United Tech Stands By 2017 Forecast
United Technologies posted a fourth-quarter profit, compared with a year-ago loss, and reiterated its 2017 profit and sales forecasts, buoyed by demand for Pratt & Whitney aircraft engines and parts for the aerospace industry.
The maker of Otis Elevators and Carrier air conditioners had said a month ago that it expected 2017 adjusted earnings of $6.30-$6.60 per share on sales of $57.5 billion-$59.0 billion, forecasts that it stood by on Wednesday.
Analyst on average expect a profit of $6.56 per share and revenue of $58.86 billion, according to Thomson Reuters I/B/E/S.
"Despite an uncertain global macro environment, our growing aerospace backlog and strategic investments in the commercial businesses position us well to generate higher organic growth in 2017," Chief Executive Officer Gregory Hayes said.
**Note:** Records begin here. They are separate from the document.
Mo 36.449 -7.785 6.839
Mo 3.176 1.141 6.819
Mo 49.269 1.088 6.83
Mo 16.046 5.584 6.839
Mo 35.217 7.758 6.756
Mo 35.217 16.638 6.756
Mo 13.434 -12.198 6.941
Mo 13.433 -7.771 6.927
Mo 13.438 -3.337 6.854
Mo 35.207 3.307 6.903
Mo 19.9 7.787 6.924
Mo 31.4 9.973 6.869
Mo 19.897 12.197 6.877
Mo 27.58 12.197 6.934
Mo 31.4 14.422 6.87
Mo 19.899 16.607 6.923
Mo 41.633 1.091 6.994
Mo 10.846 1.166 7.003
Mo 45.417 3.297 6.992
Mo 6.988 3.379 6.997
Mo 31.394 5.524 6.957
Mo 23.737 5.558 7.032
Mo 27.576 7.757 6.973
Mo 23.747 9.985 6.951
Mo 23.747 14.409 6.951
Mo 27.576 16.637 6.974
Mo 23.736 18.836 7.032
Mo 31.394 18.871 6.959
Mo 40.328 -9.991 7.069
Mo 40.336 -5.583 7.108
Mo 31.358 1.073 7.149
Mo 16.045 1.166 7.148
Mo 27.551 3.316 7.092
Mo 19.891 3.368 7.07
Mo 9.613 -5.544 7.184
Mo 23.697 1.122 7.187
Mo 27.5 -23.273 7.266
Mo 44.204 -7.79 7.287
Mo 35.152 -1.167 7.306
Mo 19.838 -1.074 7.304
Mo 27.5 -1.123 7.266
Mo 41.583 5.543 7.269
Mo 10.861 5.582 7.345
Mo 41.585 9.981 7.329
Mo 40.351 -1.167 7.449
Mo 44.209 -3.379 7.457
Mo 5.78 -3.297 7.462
Mo 15.989 -3.308 7.55
Mo 9.564 -1.092 7.46
Mo 37.763 7.77 7.526
Mo 35.15 -5.585 7.614
Mo 1.927 -1.089 7.622
Mo 48.02 -1.142 7.634
Mo 37.759 3.336 7.599
Mo 14.747 7.785 7.614
Mo 15.98 -7.759 7.698
Mo 51.823 1.105 7.724
Mo 5.729 1.157 7.732
Mo 44.165 1.067 7.793
Mo 14.768 3.384 7.769
Mo 33.943 5.527 7.772
Mo 39.037 -12.198 7.903
Mo 12.16 -9.986 7.904
Mo 39.036 -7.784 7.902
Mo 12.16 -5.555 7.904
Mo 39.037 -3.406 7.904
Mo 12.159 -1.109 7.907
Mo 33.908 1.067 8.012
Mo 42.922 -5.586 8.191
Mo 22.392 -1.089 8.187
Mo 30.053 -1.141 8.172
Mo 8.33 -3.307 8.26
Mo 37.745 -14.406 8.737
Mo 14.708 -9.982 8.684
Mo 4.431 3.367 0.61
Mo 46.679 5.523 0.72
Mo 28.752 -3.349 1.033
Mo 24.904 -18.857 1.095
Mo 24.871 -14.455 1.141
Mo 24.871 -9.94 1.141
Mo 24.904 -5.539 1.096
Mo 21.092 -3.304 1.065
Mo 32.58 -18.813 1.183
Mo 21.067 -16.649 1.193
Mo 28.726 -16.606 1.167
Mo 21.082 -12.198 1.244
Mo 28.774 -12.197 1.171
Mo 28.725 -7.791 1.168
Mo 21.068 -7.747 1.195
Mo 32.58 -5.583 1.181
Mo 17.251 -14.421 1.345
Mo 32.59 -14.403 1.278
Mo 17.251 -9.976 1.346
Mo 32.589 -9.993 1.277
Mo 36.456 -12.198 1.45
Mo 23.645 -21.081 1.939
Mo 23.644 -3.316 1.941
Mo 27.459 -18.837 2.002
Mo 27.459 -5.559 2.003
Mo 31.307 -3.367 1.963
Mo 23.614 -16.651 2.053
Mo 31.299 -16.607 2.111
Mo 27.461 -14.431 2.067
Mo 23.591 -12.198 2.088
Mo 27.461 -9.965 2.067
Mo 31.298 -7.789 2.11
Mo 23.614 -7.745 2.054
Mo 19.802 -5.524 2.076
Mo 19.797 -14.424 2.163
Mo 31.314 -12.198 2.152
Mo 19.798 -9.973 2.164
Mo 35.165 -14.404 2.286
Mo 15.979 -12.198 2.309
Mo 35.165 -9.993 2.285
Mo 47.969 3.301 2.418
Mo 26.199 -21.065 2.832
Mo 26.198 -3.331 2.834
Mo 22.354 -18.863 2.93
Mo 30.015 -18.82 2.926
Mo 26.175 -16.628 2.95
Mo 30.015 -5.576 2.925
Mo 22.354 -5.534 2.932
Mo 22.342 -14.421 3.008
Mo 30.014 -14.404 3.018
Ar 26.166 -12.197 2.989
Mo 22.343 -9.975 3.01
Mo 30.013 -9.992 3.018
Mo 26.174 -7.769 2.95
Mo 18.523 -16.648 3.072
Mo 33.871 -16.608 3.099
Mo 18.527 -12.198 3.111
Mo 33.872 -12.198 3.147
Mo 33.87 -7.789 3.097
Mo 18.523 -7.75 3.074
Mo 4.43 3.368 3.32
Mo 46.678 5.523 3.429
Mo 28.754 -21.047 3.742
Mo 28.752 -3.349 3.742
Mo 24.907 -18.853 3.805
Mo 24.907 -5.544 3.806
Mo 21.091 -3.303 3.774
Mo 32.579 -18.813 3.892
Mo 21.07 -16.645 3.903
Mo 28.739 -16.628 3.873
Mo 24.879 -14.439 3.896
Mo 28.761 -12.198 3.929
Mo 24.879 -9.958 3.896
Mo 21.07 -7.751 3.905
Mo 28.739 -7.768 3.873
Mo 32.579 -5.583 3.89
Mo 32.585 -14.403 3.988
Mo 21.056 -12.198 3.953
Mo 32.585 -9.993 3.987
Mo 17.252 -14.42 4.055
Mo 17.252 -9.977 4.055
Mo 36.458 -12.199 4.16
Mo 23.645 -21.081 4.648
Mo 23.645 -3.315 4.65
Mo 27.461 -18.841 4.711
Mo 27.461 -5.555 4.712
Mo 31.306 -3.369 4.673
Mo 23.627 -16.627 4.761
Mo 31.301 -16.612 4.821
Mo 27.473 -14.446 4.824
Mo 23.571 -12.197 4.844
Mo 27.472 -9.949 4.824
Mo 23.628 -7.77 4.762
Mo 31.301 -7.784 4.82
Mo 19.801 -5.524 4.785
Mo 19.791 -14.424 4.873
Mo 31.286 -12.198 4.856
Mo 19.792 -9.973 4.874
Mo 35.166 -14.404 4.995
Mo 15.981 -12.198 5.019
Mo 35.166 -9.992 4.994
Mo 47.97 3.303 5.128
Mo 26.199 -21.063 5.543
Mo 26.198 -3.333 5.545
Mo 22.35 -18.87 5.636
Mo 30.018 -18.824 5.639
Mo 30.017 -5.571 5.639
Mo 22.349 -5.526 5.639
Mo 26.177 -16.641 5.663
Mo 22.329 -14.425 5.724
Mo 30.025 -14.414 5.734
Mo 22.329 -9.971 5.725
Mo 30.024 -9.982 5.734
Mo 26.177 -7.755 5.664
Mo 18.525 -16.648 5.783
Mo 33.87 -16.606 5.81
Mo 18.522 -12.198 5.825
Mo 26.169 -12.198 5.753
Mo 33.869 -7.791 5.808
Mo 18.525 -7.75 5.785
Mo 33.882 -12.198 5.855
Mo 4.43 3.369 6.032
Mo 46.678 5.523 6.141
Mo 28.753 -21.048 6.453
Mo 24.901 -18.852 6.512
Mo 24.901 -5.544 6.514
Mo 21.093 -3.305 6.485
Mo 28.752 -3.348 6.453
Mo 32.581 -18.813 6.602
Mo 21.074 -16.649 6.611
Mo 28.735 -16.62 6.584
Mo 24.888 -14.424 6.585
Mo 28.742 -12.198 6.613
Mo 24.888 -9.972 6.585
Mo 28.734 -7.776 6.584
Mo 21.074 -7.747 6.612
Mo 32.58 -5.583 6.601
Mo 32.586 -14.398 6.695
Mo 21.065 -12.198 6.663
Mo 32.586 -9.999 6.695
Mo 17.251 -14.421 6.765
Mo 17.251 -9.976 6.766
Mo 36.456 -12.198 6.87
Mo 23.646 -21.082 7.36
Mo 27.465 -18.836 7.425
Mo 27.465 -5.56 7.426
Mo 31.306 -3.369 7.384
Mo 23.645 -3.314 7.362
Mo 23.619 -16.642 7.474
Mo 31.294 -16.612 7.535
Mo 27.455 -14.419 7.512
Mo 23.606 -12.198 7.53
Mo 27.454 -9.977 7.512
Mo 23.619 -7.754 7.476
Mo 31.294 -7.784 7.534
Mo 19.8 -5.524 7.497
Mo 19.794 -14.418 7.587
Mo 31.303 -12.198 7.572
Mo 19.795 -9.978 7.588
Mo 35.166 -14.405 7.707
Mo 15.982 -12.198 7.73
Mo 35.166 -9.992 7.706
Mo 47.969 3.302 7.84
Mo 26.2 -21.063 8.252
Mo 22.351 -18.868 8.347
Mo 30.019 -18.827 8.35
Mo 30.019 -5.569 8.349
Mo 22.351 -5.529 8.349
Mo 26.199 -3.333 8.254
Mo 26.172 -16.642 8.365
Mo 22.332 -14.43 8.426
Mo 30.026 -14.408 8.436
Mo 26.168 -12.198 8.354
Mo 22.333 -9.966 8.426
Mo 30.026 -9.987 8.436
Mo 26.171 -7.753 8.365
Mo 18.524 -16.647 8.493
Mo 33.869 -16.607 8.519
Mo 18.518 -12.198 8.536
Mo 18.524 -7.751 8.495
Mo 33.869 -7.79 8.517
Mo 33.879 -12.198 8.565
Mo 28.753 -21.047 9.165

The company's net income from continuing operations attributable to shareholders was $1.02 billion, or $1.26 per share, in the quarter ended Dec. 31, compared with a loss of $256 million, or 30 cents per share, a year earlier when it incurred restructuring and other charges.
On an adjusted basis, United Technologies earned $1.56 per share, matching analysts average estimate.
United Technologies, which faces weak sales in China and Europe, said net sales rose 2.5 percent to $14.66 billion.
That fell short of analysts' average estimate of $14.70 billion.
Sales in Pratt & Whitney, United Technologies' second-biggest business, rose nearly 4 percent to $3.99 billion.
The company had increased production of engines for the new Airbus A320neo aircraft after manufacturing problems led to a delivery shortfall in the previous quarter.
UTC's shares have risen about 8 percent since Donald Trump's election as U.S. president on Nov. 8 on hopes that the defense sector will boost from his military spending.